The South Korean government pushes forward its plan to tax crypto income beginning in January while investors and lawmakers criticize the pending tax law for its loopholes, with one lawmaker mentioning NFT goods of K-pop mega-group BTS.

Fast facts

  • The National Tax Service (NTS) of Korea met with 28 domestic cryptocurrency exchanges earlier this week to provide guidance on following the coming crypto tax law, such as in submitting virtual asset transaction statements to the authorities. Meanwhile, lawmaker Noh Woong-rae, who has been actively requesting a delay in crypto taxing, said yesterday through a press release that the government’s plan to tax virtual asset gains from next year is “excessive administration” when there are just too many loopholes in the system. 
  • Noh insisted there is yet structure in the system to tax NFTs (non-fungible tokens), mentioning the much anticipated plan to make NFTs of globally popular K-pop group BTS’s merchandise. He asked rhetorically, “When no one can tax a single penny [on BTS NFTs], who will follow the government’s policy if it wants to tax only other virtual assets?”
  • The country’s finance minister Hong Nam-ki spoke earlier this month on the topic, acknowledging that NFTs will not be taxed from next year, as they are not categorized as virtual assets under the income tax law. Hong did mention that there will be further discussions on the matter. Be that as it may, the minister reiterated that day the tax on cryptocurrency gains will take place as scheduled.
  • South Korea’s amended tax law stipulates that crypto income over the amount of 2.5 million won (about US$2,132) be taxed at 20% starting Jan. 1, 2022. Its announcement sparked immediate controversy, with crypto investors arguing it was unfair. While crypto income is taxed over 2.5 million won, stock capital gains taxes start at 50 million won (around US$42,600), starting Jan. 1, 2023.

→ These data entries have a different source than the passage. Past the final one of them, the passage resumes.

## amorphous La-Te-Ge (30 at.% Te and 14 at.% Ge, balance La)
ML-r2SCAN+rVV10 results
remark: a learned potential made the glass
formation energy per atom: -1.1 eV/atom

## amorphous Lu/Y-doped Al2O3 (14 cation % Lu and 9 cation % Y)
ML-r2SCAN+rVV10 results
remark: a learned potential made the glass
formation energy per atom: -3.4 eV/atom

## amorphous hafnium zinc indium silicon oxide (In/(Hf+Zn+In+Si) = 0.27, Zn/(Hf+Zn+In+Si) = 0.26, Si/(Hf+Zn+In+Si) = 0.17)
ML-r2SCAN+rVV10 results
remark: a learned potential made the glass
formation energy per atom: -2.6 eV/atom

## amorphous Fe58Si42 oxynitride with 24% N
ML-r2SCAN+rVV10 results
remark: a learned potential made the glass
formation energy per atom: -2.0 eV/atom

## amorphous Co-Hf-Nb-Si (26 at.% Hf, 14 at.% Nb and 9 at.% Si, balance Co)
ML-DFT (r2SCAN) results
remark: a learned potential made the glass
formation energy per atom: -0.2 eV/atom

## amorphous C68H32 at 1.964 g/cm³
ML-r2SCAN+rVV10 results
remark: a learned potential made the glass
formation energy per atom: 0.2 eV/atom

## amorphous Hf49Zr36Ti15 oxide
ML-r2SCAN+rVV10 results
remark: a learned potential made the glass
formation energy per atom: -3.6 eV/atom

## amorphous aluminum hafnium germanium oxide (Al0.85Hf0.08Ge0.07O1.575)
ML-r2SCAN+rVV10 results
remark: a learned potential made the glass
formation energy per atom: -3.2 eV/atom

## amorphous Co-B-Ta (20 at.% B and 18 at.% Ta, balance Co)
ML-DFT (r2SCAN) results
remark: a learned potential made the glass
formation energy per atom: -0.1 eV/atom

## amorphous lanthanum niobium titanium oxide (Nb/(La+Nb+Ti) = 0.29, Ti/(La+Nb+Ti) = 0.14)
ML-r2SCAN+rVV10 results
remark: a learned potential made the glass
formation energy per atom: -3.5 eV/atom

## amorphous TaSiON (26.9 at.% Ta, 2.7 at.% Si, 66.2 at.% O and 4.2 at.% N)
ML-r2SCAN+rVV10 results
remark: a learned potential made the glass
formation energy per atom: -2.9 eV/atom

## amorphous Sb-Te-Se-S (23 at.% Te, 20 at.% Se and 18 at.% S, balance Sb)
ML-r2SCAN+rVV10 results
remark: a learned potential made the glass
formation energy per atom: -0.1 eV/atom

## amorphous Fe-P (11 at.% P, balance Fe)
ML-DFT (r2SCAN) results
remark: a learned potential made the glass
formation energy per atom: 0.0 eV/atom

## amorphous S-As-Se (11 at.% As and 6 at.% Se, balance S)
ML-r2SCAN+rVV10 results
remark: a learned potential made the glass
formation energy per atom: 0.1 eV/atom

## amorphous Zr-Si-O (cation ratio Zr:Si = 68:32)
ML-r2SCAN+rVV10 results
remark: a learned potential made the glass
formation energy per atom: -3.4 eV/atom

## amorphous Ag53Ge27In20 oxide
ML-r2SCAN+rVV10 results
remark: a learned potential made the glass
formation energy per atom: -1.3 eV/atom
Neural-network predictions.

When VIn2H9O12 (R-3m, No. 166) is calculated with ML-r2SCAN, the modulus of rigidity is 26.3 GPa.
When YAlPdPt (Pmma) is calculated with ML-r2SCAN, the modulus of rigidity is 42.4 GPa.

  • There are other existing loopholes in the tax plan, including the fact that it is almost impossible to track down peer-to-peer (P2P) transactions. “When it can’t even tax P2P transactions and only tax virtual asset trade on exchanges, I think surely the amount of transactions through the exchanges will shrink,” said Oh Moon-sung, professor of tax accounting at Hanyang Women’s University, in an interview with Forkast.News. He added that no rational investor will keep using exchanges when in P2P transactions, they do not need to pay taxes. Oh suggested the government implement the tax law on crypto gains when there are no longer loopholes in the system.